→ **Task item**:
Scan the entries for lines with the word "functional" and copy those lines.

◆ ◆ ◆ ◆ ◆ ◆ ◆

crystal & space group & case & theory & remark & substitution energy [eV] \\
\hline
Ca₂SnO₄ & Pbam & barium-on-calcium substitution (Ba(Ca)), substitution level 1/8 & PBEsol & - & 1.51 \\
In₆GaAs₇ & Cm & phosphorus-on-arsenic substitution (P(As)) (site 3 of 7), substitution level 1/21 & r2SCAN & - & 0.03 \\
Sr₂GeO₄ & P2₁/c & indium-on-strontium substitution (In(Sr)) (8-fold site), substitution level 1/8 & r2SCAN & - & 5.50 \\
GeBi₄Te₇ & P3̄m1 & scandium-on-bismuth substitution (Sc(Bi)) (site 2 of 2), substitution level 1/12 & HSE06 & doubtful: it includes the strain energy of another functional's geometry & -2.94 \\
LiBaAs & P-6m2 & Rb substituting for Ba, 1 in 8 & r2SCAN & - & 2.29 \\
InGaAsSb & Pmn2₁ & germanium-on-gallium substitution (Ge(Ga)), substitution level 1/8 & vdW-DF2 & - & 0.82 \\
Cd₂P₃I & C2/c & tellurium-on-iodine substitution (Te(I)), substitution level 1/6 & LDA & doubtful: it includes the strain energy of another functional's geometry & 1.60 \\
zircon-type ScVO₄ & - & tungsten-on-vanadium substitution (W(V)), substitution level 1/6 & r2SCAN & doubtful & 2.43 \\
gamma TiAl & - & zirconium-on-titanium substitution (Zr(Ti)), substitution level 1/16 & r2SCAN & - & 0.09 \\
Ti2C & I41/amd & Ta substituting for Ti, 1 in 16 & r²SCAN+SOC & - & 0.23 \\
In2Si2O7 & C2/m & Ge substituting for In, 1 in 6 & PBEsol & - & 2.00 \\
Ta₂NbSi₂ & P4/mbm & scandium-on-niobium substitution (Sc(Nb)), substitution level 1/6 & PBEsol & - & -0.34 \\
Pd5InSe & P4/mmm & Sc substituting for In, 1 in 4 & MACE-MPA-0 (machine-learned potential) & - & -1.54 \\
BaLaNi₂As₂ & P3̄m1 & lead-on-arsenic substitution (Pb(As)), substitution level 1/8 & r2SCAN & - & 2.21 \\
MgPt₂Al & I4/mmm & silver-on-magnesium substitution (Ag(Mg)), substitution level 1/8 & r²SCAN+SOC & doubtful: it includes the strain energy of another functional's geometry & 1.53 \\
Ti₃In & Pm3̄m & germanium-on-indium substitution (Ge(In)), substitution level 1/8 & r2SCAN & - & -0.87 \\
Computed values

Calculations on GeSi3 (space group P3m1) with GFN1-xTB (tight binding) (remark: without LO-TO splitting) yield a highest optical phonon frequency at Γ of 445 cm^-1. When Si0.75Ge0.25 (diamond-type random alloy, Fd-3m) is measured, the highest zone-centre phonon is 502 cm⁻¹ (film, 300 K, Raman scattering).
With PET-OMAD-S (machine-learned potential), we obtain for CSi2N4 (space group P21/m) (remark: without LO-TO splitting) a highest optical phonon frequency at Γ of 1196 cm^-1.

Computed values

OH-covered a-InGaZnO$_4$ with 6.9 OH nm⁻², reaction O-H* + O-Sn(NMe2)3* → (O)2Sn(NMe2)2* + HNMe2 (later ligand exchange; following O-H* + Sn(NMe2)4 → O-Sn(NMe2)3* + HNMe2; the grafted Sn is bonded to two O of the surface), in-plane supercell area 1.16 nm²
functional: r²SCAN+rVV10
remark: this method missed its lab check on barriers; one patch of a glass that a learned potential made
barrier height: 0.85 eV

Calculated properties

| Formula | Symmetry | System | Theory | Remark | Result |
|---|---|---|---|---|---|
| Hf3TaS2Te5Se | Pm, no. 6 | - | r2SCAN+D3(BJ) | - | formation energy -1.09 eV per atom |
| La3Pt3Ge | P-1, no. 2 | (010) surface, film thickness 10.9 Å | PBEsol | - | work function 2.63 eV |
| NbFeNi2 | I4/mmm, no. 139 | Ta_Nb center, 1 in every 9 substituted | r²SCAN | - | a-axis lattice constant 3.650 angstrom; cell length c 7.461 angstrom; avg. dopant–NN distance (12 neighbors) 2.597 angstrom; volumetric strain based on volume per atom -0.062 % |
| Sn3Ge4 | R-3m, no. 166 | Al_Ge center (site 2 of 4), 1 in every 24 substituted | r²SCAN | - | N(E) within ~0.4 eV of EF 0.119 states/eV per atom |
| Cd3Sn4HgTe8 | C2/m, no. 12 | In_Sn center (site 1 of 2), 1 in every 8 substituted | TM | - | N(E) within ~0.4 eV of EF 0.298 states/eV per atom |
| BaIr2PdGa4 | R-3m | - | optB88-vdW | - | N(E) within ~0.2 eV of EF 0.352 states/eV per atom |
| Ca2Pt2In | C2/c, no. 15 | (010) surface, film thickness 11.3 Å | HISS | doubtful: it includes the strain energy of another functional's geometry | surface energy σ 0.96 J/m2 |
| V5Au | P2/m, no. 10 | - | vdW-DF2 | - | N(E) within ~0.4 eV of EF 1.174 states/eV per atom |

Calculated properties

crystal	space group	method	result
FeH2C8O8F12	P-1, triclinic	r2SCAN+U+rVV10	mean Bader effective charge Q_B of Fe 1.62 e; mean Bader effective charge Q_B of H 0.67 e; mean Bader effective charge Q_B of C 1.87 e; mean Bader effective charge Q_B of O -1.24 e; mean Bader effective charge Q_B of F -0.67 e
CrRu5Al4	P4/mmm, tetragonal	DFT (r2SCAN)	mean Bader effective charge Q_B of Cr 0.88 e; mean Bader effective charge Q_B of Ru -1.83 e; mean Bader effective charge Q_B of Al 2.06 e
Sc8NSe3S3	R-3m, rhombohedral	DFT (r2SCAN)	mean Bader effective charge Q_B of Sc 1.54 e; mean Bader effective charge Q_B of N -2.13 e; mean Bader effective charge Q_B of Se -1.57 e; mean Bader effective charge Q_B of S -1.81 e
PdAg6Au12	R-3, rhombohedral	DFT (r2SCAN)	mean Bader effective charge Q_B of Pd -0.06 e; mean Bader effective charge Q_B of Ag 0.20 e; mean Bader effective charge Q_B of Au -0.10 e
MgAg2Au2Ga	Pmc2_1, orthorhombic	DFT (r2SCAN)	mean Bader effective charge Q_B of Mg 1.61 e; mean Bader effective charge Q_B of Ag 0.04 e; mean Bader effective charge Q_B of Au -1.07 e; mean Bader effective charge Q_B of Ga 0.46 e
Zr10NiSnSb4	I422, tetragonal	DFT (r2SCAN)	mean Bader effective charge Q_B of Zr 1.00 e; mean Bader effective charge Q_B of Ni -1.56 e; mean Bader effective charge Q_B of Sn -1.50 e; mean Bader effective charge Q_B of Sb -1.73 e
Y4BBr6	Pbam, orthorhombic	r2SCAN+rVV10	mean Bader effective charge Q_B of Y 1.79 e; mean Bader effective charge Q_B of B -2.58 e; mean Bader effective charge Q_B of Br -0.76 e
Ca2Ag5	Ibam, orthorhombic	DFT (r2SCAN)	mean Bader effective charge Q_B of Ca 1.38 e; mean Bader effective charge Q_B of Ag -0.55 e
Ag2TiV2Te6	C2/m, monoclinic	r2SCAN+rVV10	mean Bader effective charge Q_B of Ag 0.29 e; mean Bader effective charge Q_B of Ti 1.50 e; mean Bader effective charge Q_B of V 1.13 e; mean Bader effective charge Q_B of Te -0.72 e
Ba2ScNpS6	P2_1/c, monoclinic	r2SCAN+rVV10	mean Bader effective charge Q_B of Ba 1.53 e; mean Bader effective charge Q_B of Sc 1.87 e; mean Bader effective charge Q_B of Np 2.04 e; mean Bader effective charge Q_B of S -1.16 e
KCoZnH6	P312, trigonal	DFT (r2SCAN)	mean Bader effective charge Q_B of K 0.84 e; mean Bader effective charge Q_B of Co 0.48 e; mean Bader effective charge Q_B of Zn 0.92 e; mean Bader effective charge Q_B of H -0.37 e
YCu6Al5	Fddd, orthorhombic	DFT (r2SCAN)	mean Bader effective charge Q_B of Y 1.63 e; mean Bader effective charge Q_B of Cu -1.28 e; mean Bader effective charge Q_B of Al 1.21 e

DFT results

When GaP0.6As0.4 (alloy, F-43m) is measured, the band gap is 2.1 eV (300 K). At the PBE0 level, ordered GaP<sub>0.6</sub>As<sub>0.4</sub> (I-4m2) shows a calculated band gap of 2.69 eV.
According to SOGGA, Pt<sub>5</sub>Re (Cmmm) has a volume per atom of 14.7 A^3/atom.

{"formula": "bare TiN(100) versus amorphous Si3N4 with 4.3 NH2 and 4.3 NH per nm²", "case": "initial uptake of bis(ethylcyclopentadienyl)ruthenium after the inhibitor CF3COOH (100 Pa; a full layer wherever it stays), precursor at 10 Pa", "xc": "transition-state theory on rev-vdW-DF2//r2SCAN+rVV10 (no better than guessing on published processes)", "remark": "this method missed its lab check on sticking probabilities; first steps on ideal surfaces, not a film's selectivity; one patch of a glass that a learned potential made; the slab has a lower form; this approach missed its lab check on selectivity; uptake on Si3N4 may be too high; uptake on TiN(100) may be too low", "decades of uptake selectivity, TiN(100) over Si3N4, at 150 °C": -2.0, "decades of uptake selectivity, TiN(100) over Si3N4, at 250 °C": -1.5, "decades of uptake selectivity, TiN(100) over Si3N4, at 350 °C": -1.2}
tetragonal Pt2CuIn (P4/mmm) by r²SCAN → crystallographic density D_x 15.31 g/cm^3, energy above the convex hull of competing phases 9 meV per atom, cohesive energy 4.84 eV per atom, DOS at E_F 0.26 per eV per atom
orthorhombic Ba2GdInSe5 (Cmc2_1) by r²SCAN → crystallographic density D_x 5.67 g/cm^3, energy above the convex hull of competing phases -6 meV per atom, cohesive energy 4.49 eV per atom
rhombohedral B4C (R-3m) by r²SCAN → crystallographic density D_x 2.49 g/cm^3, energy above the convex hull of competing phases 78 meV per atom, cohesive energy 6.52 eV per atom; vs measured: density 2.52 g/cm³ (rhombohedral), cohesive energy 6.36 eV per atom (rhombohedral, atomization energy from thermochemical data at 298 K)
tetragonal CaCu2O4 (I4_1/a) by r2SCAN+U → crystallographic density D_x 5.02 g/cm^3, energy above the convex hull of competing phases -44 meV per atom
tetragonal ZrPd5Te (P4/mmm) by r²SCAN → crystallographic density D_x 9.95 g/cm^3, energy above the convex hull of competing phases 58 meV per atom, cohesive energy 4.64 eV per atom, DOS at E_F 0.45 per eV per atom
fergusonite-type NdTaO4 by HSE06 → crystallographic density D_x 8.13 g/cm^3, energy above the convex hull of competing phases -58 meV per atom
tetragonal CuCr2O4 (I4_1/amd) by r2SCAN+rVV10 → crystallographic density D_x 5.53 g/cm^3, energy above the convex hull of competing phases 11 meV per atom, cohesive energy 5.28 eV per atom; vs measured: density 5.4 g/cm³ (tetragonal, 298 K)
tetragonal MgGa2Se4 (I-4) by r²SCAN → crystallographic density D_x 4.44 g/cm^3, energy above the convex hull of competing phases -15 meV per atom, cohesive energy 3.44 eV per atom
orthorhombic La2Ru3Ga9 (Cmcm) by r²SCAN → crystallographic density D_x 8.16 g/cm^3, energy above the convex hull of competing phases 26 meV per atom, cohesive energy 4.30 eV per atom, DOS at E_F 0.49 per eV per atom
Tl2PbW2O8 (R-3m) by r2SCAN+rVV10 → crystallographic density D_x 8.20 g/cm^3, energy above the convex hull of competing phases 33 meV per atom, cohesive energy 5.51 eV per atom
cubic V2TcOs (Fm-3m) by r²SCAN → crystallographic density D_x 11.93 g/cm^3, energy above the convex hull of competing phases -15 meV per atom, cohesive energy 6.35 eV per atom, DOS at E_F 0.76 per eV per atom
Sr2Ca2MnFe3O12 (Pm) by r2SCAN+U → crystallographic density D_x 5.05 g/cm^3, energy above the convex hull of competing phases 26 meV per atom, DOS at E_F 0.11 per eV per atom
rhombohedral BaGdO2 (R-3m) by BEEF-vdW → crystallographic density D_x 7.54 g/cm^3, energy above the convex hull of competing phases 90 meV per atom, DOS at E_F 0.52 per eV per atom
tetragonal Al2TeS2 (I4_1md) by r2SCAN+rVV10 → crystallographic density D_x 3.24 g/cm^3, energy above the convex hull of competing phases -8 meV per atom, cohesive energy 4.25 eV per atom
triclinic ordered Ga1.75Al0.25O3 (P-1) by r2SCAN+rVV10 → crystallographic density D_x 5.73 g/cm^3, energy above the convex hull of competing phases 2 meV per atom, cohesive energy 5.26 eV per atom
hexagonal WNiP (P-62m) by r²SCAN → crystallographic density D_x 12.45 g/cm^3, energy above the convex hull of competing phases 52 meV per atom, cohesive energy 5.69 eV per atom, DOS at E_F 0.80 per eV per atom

◆ ◆ ◆ ◆ ◆ ◆ ◆

→ **Output of the exercise**:
GeBi₄Te₇ & P3̄m1 & scandium-on-bismuth substitution (Sc(Bi)) (site 2 of 2), substitution level 1/12 & HSE06 & doubtful: it includes the strain energy of another functional's geometry & -2.94 \\
Cd₂P₃I & C2/c & tellurium-on-iodine substitution (Te(I)), substitution level 1/6 & LDA & doubtful: it includes the strain energy of another functional's geometry & 1.60 \\
MgPt₂Al & I4/mmm & silver-on-magnesium substitution (Ag(Mg)), substitution level 1/8 & r²SCAN+SOC & doubtful: it includes the strain energy of another functional's geometry & 1.53 \\
functional: r²SCAN+rVV10
| Ca2Pt2In | C2/c, no. 15 | (010) surface, film thickness 11.3 Å | HISS | doubtful: it includes the strain energy of another functional's geometry | surface energy σ 0.96 J/m2 |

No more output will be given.